Work instruction -
Use the commit on audio channel handling to answer these questions.
1. How many files were changed, and with how many additions and deletions?
2. Which two methods does the commit description say were introduced?
3. In ContinueOpenAudioChannel, which device state does the first check compare against?

Text section -
------------------------------------

Refactor audio channel handling and wake word detection in Application class (#1722)

- Introduced ContinueOpenAudioChannel and ContinueWakeWordInvoke methods to streamline audio channel management and wake word processing. - Updated HandleToggleChatEvent and HandleWakeWordDetectedEvent to utilize scheduling for state changes, improving UI responsiveness. - Simplified logic for setting listening modes based on audio channel state, enhancing code clarity and maintainability.
2026-02-01 14:55:47 +08:00
parent b6c61fe390
commit 0883a36537
2 changed files with 75 additions and 50 deletions
--- a/main/application.cc
+++ b/main/application.cc
@@ -691,14 +691,16 @@ void Application::HandleToggleChatEvent() {
    }

    if (state == kDeviceStateIdle) {
+        ListeningMode mode = aec_mode_ == kAecOff ? kListeningModeAutoStop : kListeningModeRealtime;
        if (!protocol_->IsAudioChannelOpened()) {
            SetDeviceState(kDeviceStateConnecting);
-            if (!protocol_->OpenAudioChannel()) {
-                return;
-            }
+            // Schedule to let the state change be processed first (UI update)
+            Schedule([this, mode]() {
+                ContinueOpenAudioChannel(mode);
+            });
+            return;
        }
-
-        SetListeningMode(aec_mode_ == kAecOff ? kListeningModeAutoStop : kListeningModeRealtime);
+        SetListeningMode(mode);
    } else if (state == kDeviceStateSpeaking) {
        AbortSpeaking(kAbortReasonNone);
    } else if (state == kDeviceStateListening) {
@@ -706,6 +708,21 @@ void Application::HandleToggleChatEvent() {
    }
 }

+void Application::ContinueOpenAudioChannel(ListeningMode mode) {
+    // Check state again in case it was changed during scheduling
+    if (GetDeviceState() != kDeviceStateConnecting) {
+        return;
+    }
+
+    if (!protocol_->IsAudioChannelOpened()) {
+        if (!protocol_->OpenAudioChannel()) {
+            return;
+        }
+    }
+
+    SetListeningMode(mode);
+}
+
 void Application::HandleStartListeningEvent() {
    auto state = GetDeviceState();
    
@@ -726,11 +743,12 @@ void Application::HandleStartListeningEvent() {
    if (state == kDeviceStateIdle) {
        if (!protocol_->IsAudioChannelOpened()) {
            SetDeviceState(kDeviceStateConnecting);
-            if (!protocol_->OpenAudioChannel()) {
-                return;
-            }
+            // Schedule to let the state change be processed first (UI update)

------------------------------------

Data below -
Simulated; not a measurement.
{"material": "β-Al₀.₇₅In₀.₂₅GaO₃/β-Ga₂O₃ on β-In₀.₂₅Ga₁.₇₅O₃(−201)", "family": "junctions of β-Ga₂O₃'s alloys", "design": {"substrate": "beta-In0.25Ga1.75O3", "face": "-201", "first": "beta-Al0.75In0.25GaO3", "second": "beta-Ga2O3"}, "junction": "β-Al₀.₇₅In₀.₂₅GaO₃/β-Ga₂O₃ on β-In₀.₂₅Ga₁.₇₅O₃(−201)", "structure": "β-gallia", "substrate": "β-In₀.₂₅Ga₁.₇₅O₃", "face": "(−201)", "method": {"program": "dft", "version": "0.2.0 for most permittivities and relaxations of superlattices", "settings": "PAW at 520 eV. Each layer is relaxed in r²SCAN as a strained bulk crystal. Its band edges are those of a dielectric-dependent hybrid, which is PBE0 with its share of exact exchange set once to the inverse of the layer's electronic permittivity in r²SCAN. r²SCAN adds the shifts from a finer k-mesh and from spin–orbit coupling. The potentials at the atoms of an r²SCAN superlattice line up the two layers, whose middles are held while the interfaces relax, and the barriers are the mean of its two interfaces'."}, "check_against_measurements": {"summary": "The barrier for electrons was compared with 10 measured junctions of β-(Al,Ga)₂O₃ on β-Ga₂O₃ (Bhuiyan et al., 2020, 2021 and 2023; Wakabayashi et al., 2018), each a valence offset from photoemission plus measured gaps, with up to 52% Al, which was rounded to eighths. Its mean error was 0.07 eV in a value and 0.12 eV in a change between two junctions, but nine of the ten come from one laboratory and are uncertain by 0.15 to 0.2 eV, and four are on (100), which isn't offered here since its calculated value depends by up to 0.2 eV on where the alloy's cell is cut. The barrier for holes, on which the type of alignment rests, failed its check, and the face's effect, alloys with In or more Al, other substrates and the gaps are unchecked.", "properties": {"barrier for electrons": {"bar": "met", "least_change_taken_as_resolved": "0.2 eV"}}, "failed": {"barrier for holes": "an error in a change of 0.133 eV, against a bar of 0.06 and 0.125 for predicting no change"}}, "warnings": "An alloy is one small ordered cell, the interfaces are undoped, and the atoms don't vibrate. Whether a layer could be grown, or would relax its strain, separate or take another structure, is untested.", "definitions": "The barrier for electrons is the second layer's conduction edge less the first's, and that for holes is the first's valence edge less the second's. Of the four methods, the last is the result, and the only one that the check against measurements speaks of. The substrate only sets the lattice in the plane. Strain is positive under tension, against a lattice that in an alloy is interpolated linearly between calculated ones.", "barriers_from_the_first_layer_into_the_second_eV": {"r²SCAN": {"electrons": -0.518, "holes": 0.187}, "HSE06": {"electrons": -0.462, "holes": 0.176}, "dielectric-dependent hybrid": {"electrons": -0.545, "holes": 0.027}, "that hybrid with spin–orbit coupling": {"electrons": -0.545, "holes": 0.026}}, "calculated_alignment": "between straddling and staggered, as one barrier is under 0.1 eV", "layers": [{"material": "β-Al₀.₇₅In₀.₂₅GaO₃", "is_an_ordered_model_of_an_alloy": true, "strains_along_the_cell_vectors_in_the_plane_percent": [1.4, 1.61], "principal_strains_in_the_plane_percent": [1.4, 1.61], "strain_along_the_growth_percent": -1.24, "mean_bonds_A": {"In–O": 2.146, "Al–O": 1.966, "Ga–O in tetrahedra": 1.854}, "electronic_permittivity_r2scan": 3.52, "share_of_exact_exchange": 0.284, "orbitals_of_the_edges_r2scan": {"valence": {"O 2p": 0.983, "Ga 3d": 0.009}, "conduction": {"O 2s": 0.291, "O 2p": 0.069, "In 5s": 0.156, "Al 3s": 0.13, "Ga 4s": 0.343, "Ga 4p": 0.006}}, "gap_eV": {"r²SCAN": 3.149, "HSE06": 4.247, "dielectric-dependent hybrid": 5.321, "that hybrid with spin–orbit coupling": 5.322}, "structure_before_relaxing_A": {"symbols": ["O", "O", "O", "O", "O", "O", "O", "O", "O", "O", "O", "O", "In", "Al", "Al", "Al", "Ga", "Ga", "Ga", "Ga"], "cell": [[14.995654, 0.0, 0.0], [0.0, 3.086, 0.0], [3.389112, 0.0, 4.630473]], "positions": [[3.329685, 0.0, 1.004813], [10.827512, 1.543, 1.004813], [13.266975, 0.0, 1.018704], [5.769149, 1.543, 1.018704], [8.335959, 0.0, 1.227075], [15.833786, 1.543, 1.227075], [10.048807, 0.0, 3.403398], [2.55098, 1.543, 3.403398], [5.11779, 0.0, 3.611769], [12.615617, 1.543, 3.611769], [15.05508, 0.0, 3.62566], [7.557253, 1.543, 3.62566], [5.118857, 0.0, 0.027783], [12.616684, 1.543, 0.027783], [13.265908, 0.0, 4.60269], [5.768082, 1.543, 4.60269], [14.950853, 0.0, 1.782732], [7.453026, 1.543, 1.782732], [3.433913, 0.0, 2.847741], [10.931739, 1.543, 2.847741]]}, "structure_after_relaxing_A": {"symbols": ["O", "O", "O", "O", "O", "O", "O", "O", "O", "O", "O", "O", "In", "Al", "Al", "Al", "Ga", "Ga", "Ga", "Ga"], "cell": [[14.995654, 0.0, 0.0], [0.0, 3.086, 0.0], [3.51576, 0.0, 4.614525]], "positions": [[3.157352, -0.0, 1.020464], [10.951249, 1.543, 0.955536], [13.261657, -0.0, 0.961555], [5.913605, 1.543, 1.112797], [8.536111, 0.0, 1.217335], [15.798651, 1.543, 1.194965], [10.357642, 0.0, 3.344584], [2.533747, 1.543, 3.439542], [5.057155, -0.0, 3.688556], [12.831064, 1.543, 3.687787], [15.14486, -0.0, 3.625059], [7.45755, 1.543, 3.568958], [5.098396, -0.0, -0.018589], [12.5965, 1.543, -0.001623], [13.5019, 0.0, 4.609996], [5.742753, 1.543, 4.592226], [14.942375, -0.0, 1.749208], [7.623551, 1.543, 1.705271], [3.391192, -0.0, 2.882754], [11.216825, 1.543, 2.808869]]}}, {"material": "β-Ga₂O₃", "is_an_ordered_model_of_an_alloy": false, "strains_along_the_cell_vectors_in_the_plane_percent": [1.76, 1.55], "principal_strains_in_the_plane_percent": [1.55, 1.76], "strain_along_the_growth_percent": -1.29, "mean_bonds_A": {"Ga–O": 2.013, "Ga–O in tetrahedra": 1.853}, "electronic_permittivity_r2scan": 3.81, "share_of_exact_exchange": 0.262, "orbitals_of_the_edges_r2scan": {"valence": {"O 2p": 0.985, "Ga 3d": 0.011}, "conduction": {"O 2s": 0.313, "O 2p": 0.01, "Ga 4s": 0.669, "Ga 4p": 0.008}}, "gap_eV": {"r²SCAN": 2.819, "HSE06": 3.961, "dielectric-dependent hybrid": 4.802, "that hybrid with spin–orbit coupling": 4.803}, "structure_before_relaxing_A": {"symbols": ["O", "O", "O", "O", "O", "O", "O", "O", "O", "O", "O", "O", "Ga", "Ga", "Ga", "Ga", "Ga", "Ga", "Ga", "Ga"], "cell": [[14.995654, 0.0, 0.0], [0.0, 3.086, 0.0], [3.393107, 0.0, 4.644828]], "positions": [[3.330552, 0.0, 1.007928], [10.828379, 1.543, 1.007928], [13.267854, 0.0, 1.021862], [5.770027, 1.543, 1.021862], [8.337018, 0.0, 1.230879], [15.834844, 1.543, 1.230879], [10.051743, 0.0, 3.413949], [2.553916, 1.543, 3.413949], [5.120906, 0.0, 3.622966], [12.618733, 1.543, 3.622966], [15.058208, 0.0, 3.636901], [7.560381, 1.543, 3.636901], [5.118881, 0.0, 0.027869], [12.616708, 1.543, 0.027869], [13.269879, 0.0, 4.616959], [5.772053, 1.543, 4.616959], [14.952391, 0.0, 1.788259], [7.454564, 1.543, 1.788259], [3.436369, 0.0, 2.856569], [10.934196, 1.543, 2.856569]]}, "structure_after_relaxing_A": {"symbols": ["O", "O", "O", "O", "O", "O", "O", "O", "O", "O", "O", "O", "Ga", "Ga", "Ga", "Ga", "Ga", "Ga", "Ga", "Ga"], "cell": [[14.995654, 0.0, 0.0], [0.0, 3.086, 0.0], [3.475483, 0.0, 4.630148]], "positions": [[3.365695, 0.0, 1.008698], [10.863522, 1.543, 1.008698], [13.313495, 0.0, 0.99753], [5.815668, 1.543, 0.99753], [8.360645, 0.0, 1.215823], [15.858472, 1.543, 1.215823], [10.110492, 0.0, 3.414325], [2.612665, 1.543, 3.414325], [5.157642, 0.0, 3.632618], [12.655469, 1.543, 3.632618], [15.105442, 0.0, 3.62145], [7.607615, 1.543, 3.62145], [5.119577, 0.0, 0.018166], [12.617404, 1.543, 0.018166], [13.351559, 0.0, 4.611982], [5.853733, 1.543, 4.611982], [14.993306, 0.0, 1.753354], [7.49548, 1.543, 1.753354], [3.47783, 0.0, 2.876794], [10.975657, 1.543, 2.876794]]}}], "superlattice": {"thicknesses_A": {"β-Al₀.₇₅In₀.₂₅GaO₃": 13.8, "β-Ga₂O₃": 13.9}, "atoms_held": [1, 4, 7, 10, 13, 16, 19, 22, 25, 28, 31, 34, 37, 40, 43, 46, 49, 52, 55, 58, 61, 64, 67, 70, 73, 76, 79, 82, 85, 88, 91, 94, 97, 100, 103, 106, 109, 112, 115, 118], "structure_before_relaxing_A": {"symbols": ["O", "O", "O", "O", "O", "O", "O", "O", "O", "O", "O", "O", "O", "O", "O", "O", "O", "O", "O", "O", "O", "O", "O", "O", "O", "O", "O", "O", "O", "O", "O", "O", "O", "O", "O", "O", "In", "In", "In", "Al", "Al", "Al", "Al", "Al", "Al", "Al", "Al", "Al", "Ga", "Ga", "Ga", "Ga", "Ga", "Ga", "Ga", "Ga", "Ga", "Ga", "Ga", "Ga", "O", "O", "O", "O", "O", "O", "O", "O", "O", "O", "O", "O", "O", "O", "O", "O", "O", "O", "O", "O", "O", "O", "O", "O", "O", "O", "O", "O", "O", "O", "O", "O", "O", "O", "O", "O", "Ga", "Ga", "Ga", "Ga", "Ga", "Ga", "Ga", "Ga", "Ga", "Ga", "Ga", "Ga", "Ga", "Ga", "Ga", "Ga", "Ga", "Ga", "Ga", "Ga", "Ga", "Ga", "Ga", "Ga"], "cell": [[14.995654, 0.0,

------------------------------------

Solution to the exercise -
1. Two files were changed, with 75 additions and 50 deletions.
2. The methods ContinueOpenAudioChannel and ContinueWakeWordInvoke were introduced.
3. The first check compares against kDeviceStateConnecting.